Here are a couple of formats that were tried in Boston or around New England that are no longer here:

  • WBNW - Business Talk
  • WCRA - Show Tunes
  • WSTG - The Stage @ 102.1 - sort of a broadway stage/performer type AC format - Seacoast New Hampshire (do not remember the call letters.

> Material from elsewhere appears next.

(AMD EPYC).", "r²SCAN+rVV10 search for saddles and their ends in the DFT code, with the learned potential PET-MAD choosing the steps, 2 runs (84 atoms): 1,103 to 20,843 s each on 32 vCPUs (Intel Xeon).", "rev-vdW-DF2 single point of a molecule in the DFT code, with a search for lower electronic states (4 atoms): 14 s on 8 vCPUs (AMD EPYC).", "optB88-vdW single point of a molecule in the DFT code, with a search for lower electronic states (4 atoms): 14 s on 8 vCPUs (AMD EPYC).", "HSE06-D3(BJ) single point of a molecule in the DFT code, with a search for lower electronic states (4 atoms): 15 s on 8 vCPUs (AMD EPYC).", "rev-vdW-DF2 single point, with a search for lower electronic states, 2 runs (80 to 84 atoms): 36 to 41 s each on 16 vCPUs (AMD EPYC).", "optB88-vdW single point, with a search for lower electronic states, 2 runs (80 to 84 atoms): 62 to 88 s each on 16 vCPUs (Intel Xeon).", "HSE06-D3(BJ) single point, with a search for lower electronic states, 2 runs (80 to 84 atoms): 288 to 999 s each on 16 vCPUs (Intel Xeon).", "rev-vdW-DF2 single points on 5 structures in the DFT code, with a search for lower electronic states (84 atoms): 417 s on 16 vCPUs (AMD EPYC).", "optB88-vdW single points on 5 structures in the DFT code, with a search for lower electronic states (84 atoms): 612 s on 16 vCPUs (AMD EPYC).", "HSE06-D3(BJ) single points on 5 structures in the DFT code, with a search for lower electronic states (84 atoms): 2,164 s on 16 vCPUs (AMD EPYC).", "r²SCAN+rVV10 force constants by finite differences in the DFT code, 5 runs (80 to 84 atoms): 118 to 818 s each on 16 vCPUs (AMD EPYC, Intel Xeon).", "r²SCAN+rVV10 force constants by finite differences in the DFT code (4 atoms): 127 s on 8 vCPUs (Intel Xeon).", "ωB97M-V single point, with a search for lower electronic states, 2 runs (80 to 84 atoms): 754 to 2,461 s each on 16 vCPUs (AMD EPYC, Intel Xeon).", "ωB97M-V single point of a molecule in the DFT code, with a search for lower electronic states (4 atoms): 38 s on 8 vCPUs (AMD EPYC).", "single points of a molecule or a capped cluster in HSE06-D3(BJ), ωB97M-V, r²SCAN+rVV10, in a triple-zeta basis, in the DFT code, 4 runs (4 to 27 atoms): 23 to 169 s each on 8 vCPUs (Intel Xeon)."]}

Just a couple that I could think of anyway.
 
I think he means WRCA for the show-tunes. Even I think that was a boring format.
Isn't WBNW still business-talk??? If not, what ARE they?
Not around anymore:
"Folk/Americana" - WADN-1120
"Beautiful Music" al la WJIB-FM (except that WJIB-AM still does it 12 Mid to 5 AM).
"Country Oldies" - I guess it never WAS here.
Didn't WACQ-1150 do a different type of country at one time?
"True Oldies" - with some 50's; never was here unless you count WCRN a couple years ago.

what else?
 
Smooth jazz (as a format; it does show up from time to time on WMWM though);
prog. talk is gone other than in Western MA and Brattleboro VT
 
JIBGUY said:
I think he means WRCA for the show-tunes. Even I think that was a boring format.
Isn't WBNW still business-talk??? If not, what ARE they?
Not around anymore:
"Folk/Americana" - WADN-1120
"Beautiful Music" al la WJIB-FM (except that WJIB-AM still does it 12 Mid to 5 AM).
"Country Oldies" - I guess it never WAS here.
Didn't WACQ-1150 do a different type of country at one time?
"True Oldies" - with some 50's; never was here unless you count WCRN a couple years ago.

what else?

Yeah, I guess I meant WRCA instead.

Did WBNW resurface? I was referring to when they were on 590 before WEZE moved there instead. Speaking of which WPZE was fairly unique as was 1150 WNFT (Kid Star) also.
 
Urban A/C ( 1090 ) was doing fine until Radio One ( Sale to R.O.) F--- it up.
 
Becasue of their relative demise, I'd like to nominate pure album orientated rock. When growing up I enjoyed such diverse cuts as "Them Changes by Buddy Miles, "Innagadavita" by Iron Butterfly, "In Memory of Lizbeth Reed" by the Allman Bros, or "Gloria" by the Doors" or "That's the Way God Planned It" by Billy preston. Music knew no color ,not like all the segmented stuff of today.
Instead we are now relegated to a bunch of crap from Fleetwood Mac...
 
WDIS 1170 Norfolk MA runs a sort of business format but puts little if any signal over anywhere important.

Retro said:
Here are a couple of formats that were tried in Boston or around New England that are no longer here:

  • WBNW - Business Talk
  • WCRA - Show Tunes
  • WSTG - The Stage @ 102.1 - sort of a broadway stage/performer type AC format - Seacoast New Hampshire (do not remember the call letters.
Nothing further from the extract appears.